Activity:
Return the records below character for character.

***** Extracted data *****

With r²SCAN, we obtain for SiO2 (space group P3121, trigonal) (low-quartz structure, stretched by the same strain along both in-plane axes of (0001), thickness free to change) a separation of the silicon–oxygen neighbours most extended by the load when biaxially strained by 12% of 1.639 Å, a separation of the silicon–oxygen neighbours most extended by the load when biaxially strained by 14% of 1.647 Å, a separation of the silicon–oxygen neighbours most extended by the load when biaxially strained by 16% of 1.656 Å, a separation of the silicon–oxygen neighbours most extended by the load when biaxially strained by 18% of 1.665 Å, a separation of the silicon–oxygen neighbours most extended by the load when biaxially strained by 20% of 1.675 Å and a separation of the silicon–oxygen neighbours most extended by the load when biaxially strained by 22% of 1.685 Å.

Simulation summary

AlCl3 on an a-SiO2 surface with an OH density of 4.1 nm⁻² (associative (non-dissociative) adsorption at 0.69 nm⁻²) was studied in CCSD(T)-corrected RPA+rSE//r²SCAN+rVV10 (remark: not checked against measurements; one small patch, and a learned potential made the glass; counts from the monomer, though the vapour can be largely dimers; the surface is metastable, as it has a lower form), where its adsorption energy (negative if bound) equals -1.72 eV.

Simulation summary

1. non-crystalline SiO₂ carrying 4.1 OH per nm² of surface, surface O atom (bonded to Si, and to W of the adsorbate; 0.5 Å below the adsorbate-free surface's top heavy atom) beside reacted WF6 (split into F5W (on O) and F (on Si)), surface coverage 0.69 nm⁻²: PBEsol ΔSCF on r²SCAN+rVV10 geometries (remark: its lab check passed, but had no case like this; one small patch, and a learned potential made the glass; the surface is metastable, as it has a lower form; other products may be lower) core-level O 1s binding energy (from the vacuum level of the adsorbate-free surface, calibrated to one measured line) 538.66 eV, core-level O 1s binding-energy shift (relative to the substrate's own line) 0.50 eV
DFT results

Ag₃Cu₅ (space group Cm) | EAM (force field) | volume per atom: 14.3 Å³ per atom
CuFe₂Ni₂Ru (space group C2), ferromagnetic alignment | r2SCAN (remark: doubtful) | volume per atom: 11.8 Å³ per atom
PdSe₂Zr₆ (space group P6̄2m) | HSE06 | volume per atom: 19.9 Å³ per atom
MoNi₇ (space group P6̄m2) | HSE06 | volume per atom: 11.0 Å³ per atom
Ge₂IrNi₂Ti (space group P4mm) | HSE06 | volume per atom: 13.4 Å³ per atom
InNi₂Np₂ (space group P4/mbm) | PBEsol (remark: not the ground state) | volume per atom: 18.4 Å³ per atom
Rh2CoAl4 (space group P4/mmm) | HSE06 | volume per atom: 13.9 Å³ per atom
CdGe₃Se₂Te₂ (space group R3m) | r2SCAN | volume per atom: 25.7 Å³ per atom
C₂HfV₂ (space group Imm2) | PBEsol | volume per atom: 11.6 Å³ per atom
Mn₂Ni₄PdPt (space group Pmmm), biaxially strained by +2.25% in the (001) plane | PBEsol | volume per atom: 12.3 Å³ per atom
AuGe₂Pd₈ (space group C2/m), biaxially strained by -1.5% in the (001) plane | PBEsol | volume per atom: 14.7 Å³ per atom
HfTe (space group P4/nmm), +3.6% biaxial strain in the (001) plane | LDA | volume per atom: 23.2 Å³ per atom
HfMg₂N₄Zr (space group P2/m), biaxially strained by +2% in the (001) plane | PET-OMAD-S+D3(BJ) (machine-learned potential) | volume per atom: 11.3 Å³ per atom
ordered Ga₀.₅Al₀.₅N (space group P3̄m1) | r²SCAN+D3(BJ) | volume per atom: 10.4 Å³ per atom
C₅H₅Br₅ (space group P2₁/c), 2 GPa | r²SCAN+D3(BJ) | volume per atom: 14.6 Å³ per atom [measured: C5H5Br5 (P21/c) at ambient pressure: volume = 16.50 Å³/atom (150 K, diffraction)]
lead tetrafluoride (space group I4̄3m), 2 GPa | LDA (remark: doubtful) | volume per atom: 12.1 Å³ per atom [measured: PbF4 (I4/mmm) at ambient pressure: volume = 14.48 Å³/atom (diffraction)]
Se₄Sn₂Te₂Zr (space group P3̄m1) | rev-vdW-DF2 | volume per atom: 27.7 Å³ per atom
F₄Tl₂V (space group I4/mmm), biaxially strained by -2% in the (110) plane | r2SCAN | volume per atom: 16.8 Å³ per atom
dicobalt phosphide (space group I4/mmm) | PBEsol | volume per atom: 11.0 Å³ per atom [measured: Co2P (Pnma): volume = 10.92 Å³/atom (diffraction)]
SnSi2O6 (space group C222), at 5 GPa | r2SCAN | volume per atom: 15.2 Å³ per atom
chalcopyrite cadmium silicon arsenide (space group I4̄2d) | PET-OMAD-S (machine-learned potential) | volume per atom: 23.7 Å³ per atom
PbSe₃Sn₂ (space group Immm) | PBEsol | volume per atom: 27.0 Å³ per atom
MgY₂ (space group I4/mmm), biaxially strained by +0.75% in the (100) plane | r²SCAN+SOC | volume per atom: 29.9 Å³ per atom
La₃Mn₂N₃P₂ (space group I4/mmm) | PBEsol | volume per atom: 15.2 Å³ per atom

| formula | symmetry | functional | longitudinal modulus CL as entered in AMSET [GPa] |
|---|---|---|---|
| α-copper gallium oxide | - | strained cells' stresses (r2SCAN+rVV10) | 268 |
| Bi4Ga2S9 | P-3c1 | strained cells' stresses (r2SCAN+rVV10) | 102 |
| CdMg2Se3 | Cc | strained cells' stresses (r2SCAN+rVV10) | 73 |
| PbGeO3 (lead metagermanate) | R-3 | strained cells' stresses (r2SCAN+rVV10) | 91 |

*****

Task result:
With r²SCAN, we obtain for SiO2 (space group P3121, trigonal) (low-quartz structure, stretched by the same strain along both in-plane axes of (0001), thickness free to change) a separation of the silicon–oxygen neighbours most extended by the load when biaxially strained by 12% of 1.639 Å, a separation of the silicon–oxygen neighbours most extended by the load when biaxially strained by 14% of 1.647 Å, a separation of the silicon–oxygen neighbours most extended by the load when biaxially strained by 16% of 1.656 Å, a separation of the silicon–oxygen neighbours most extended by the load when biaxially strained by 18% of 1.665 Å, a separation of the silicon–oxygen neighbours most extended by the load when biaxially strained by 20% of 1.675 Å and a separation of the silicon–oxygen neighbours most extended by the load when biaxially strained by 22% of 1.685 Å.

Simulation summary

AlCl3 on an a-SiO2 surface with an OH density of 4.1 nm⁻² (associative (non-dissociative) adsorption at 0.69 nm⁻²) was studied in CCSD(T)-corrected RPA+rSE//r²SCAN+rVV10 (remark: not checked against measurements; one small patch, and a learned potential made the glass; counts from the monomer, though the vapour can be largely dimers; the surface is metastable, as it has a lower form), where its adsorption energy (negative if bound) equals -1.72 eV.

Simulation summary

1. non-crystalline SiO₂ carrying 4.1 OH per nm² of surface, surface O atom (bonded to Si, and to W of the adsorbate; 0.5 Å below the adsorbate-free surface's top heavy atom) beside reacted WF6 (split into F5W (on O) and F (on Si)), surface coverage 0.69 nm⁻²: PBEsol ΔSCF on r²SCAN+rVV10 geometries (remark: its lab check passed, but had no case like this; one small patch, and a learned potential made the glass; the surface is metastable, as it has a lower form; other products may be lower) core-level O 1s binding energy (from the vacuum level of the adsorbate-free surface, calibrated to one measured line) 538.66 eV, core-level O 1s binding-energy shift (relative to the substrate's own line) 0.50 eV
DFT results

Ag₃Cu₅ (space group Cm) | EAM (force field) | volume per atom: 14.3 Å³ per atom
CuFe₂Ni₂Ru (space group C2), ferromagnetic alignment | r2SCAN (remark: doubtful) | volume per atom: 11.8 Å³ per atom
PdSe₂Zr₆ (space group P6̄2m) | HSE06 | volume per atom: 19.9 Å³ per atom
MoNi₇ (space group P6̄m2) | HSE06 | volume per atom: 11.0 Å³ per atom
Ge₂IrNi₂Ti (space group P4mm) | HSE06 | volume per atom: 13.4 Å³ per atom
InNi₂Np₂ (space group P4/mbm) | PBEsol (remark: not the ground state) | volume per atom: 18.4 Å³ per atom
Rh2CoAl4 (space group P4/mmm) | HSE06 | volume per atom: 13.9 Å³ per atom
CdGe₃Se₂Te₂ (space group R3m) | r2SCAN | volume per atom: 25.7 Å³ per atom
C₂HfV₂ (space group Imm2) | PBEsol | volume per atom: 11.6 Å³ per atom
Mn₂Ni₄PdPt (space group Pmmm), biaxially strained by +2.25% in the (001) plane | PBEsol | volume per atom: 12.3 Å³ per atom
AuGe₂Pd₈ (space group C2/m), biaxially strained by -1.5% in the (001) plane | PBEsol | volume per atom: 14.7 Å³ per atom
HfTe (space group P4/nmm), +3.6% biaxial strain in the (001) plane | LDA | volume per atom: 23.2 Å³ per atom
HfMg₂N₄Zr (space group P2/m), biaxially strained by +2% in the (001) plane | PET-OMAD-S+D3(BJ) (machine-learned potential) | volume per atom: 11.3 Å³ per atom
ordered Ga₀.₅Al₀.₅N (space group P3̄m1) | r²SCAN+D3(BJ) | volume per atom: 10.4 Å³ per atom
C₅H₅Br₅ (space group P2₁/c), 2 GPa | r²SCAN+D3(BJ) | volume per atom: 14.6 Å³ per atom [measured: C5H5Br5 (P21/c) at ambient pressure: volume = 16.50 Å³/atom (150 K, diffraction)]
lead tetrafluoride (space group I4̄3m), 2 GPa | LDA (remark: doubtful) | volume per atom: 12.1 Å³ per atom [measured: PbF4 (I4/mmm) at ambient pressure: volume = 14.48 Å³/atom (diffraction)]
Se₄Sn₂Te₂Zr (space group P3̄m1) | rev-vdW-DF2 | volume per atom: 27.7 Å³ per atom
F₄Tl₂V (space group I4/mmm), biaxially strained by -2% in the (110) plane | r2SCAN | volume per atom: 16.8 Å³ per atom
dicobalt phosphide (space group I4/mmm) | PBEsol | volume per atom: 11.0 Å³ per atom [measured: Co2P (Pnma): volume = 10.92 Å³/atom (diffraction)]
SnSi2O6 (space group C222), at 5 GPa | r2SCAN | volume per atom: 15.2 Å³ per atom
chalcopyrite cadmium silicon arsenide (space group I4̄2d) | PET-OMAD-S (machine-learned potential) | volume per atom: 23.7 Å³ per atom
PbSe₃Sn₂ (space group Immm) | PBEsol | volume per atom: 27.0 Å³ per atom
MgY₂ (space group I4/mmm), biaxially strained by +0.75% in the (100) plane | r²SCAN+SOC | volume per atom: 29.9 Å³ per atom
La₃Mn₂N₃P₂ (space group I4/mmm) | PBEsol | volume per atom: 15.2 Å³ per atom

| formula | symmetry | functional | longitudinal modulus CL as entered in AMSET [GPa] |
|---|---|---|---|
| α-copper gallium oxide | - | strained cells' stresses (r2SCAN+rVV10) | 268 |
| Bi4Ga2S9 | P-3c1 | strained cells' stresses (r2SCAN+rVV10) | 102 |
| CdMg2Se3 | Cc | strained cells' stresses (r2SCAN+rVV10) | 73 |
| PbGeO3 (lead metagermanate) | R-3 | strained cells' stresses (r2SCAN+rVV10) | 91 |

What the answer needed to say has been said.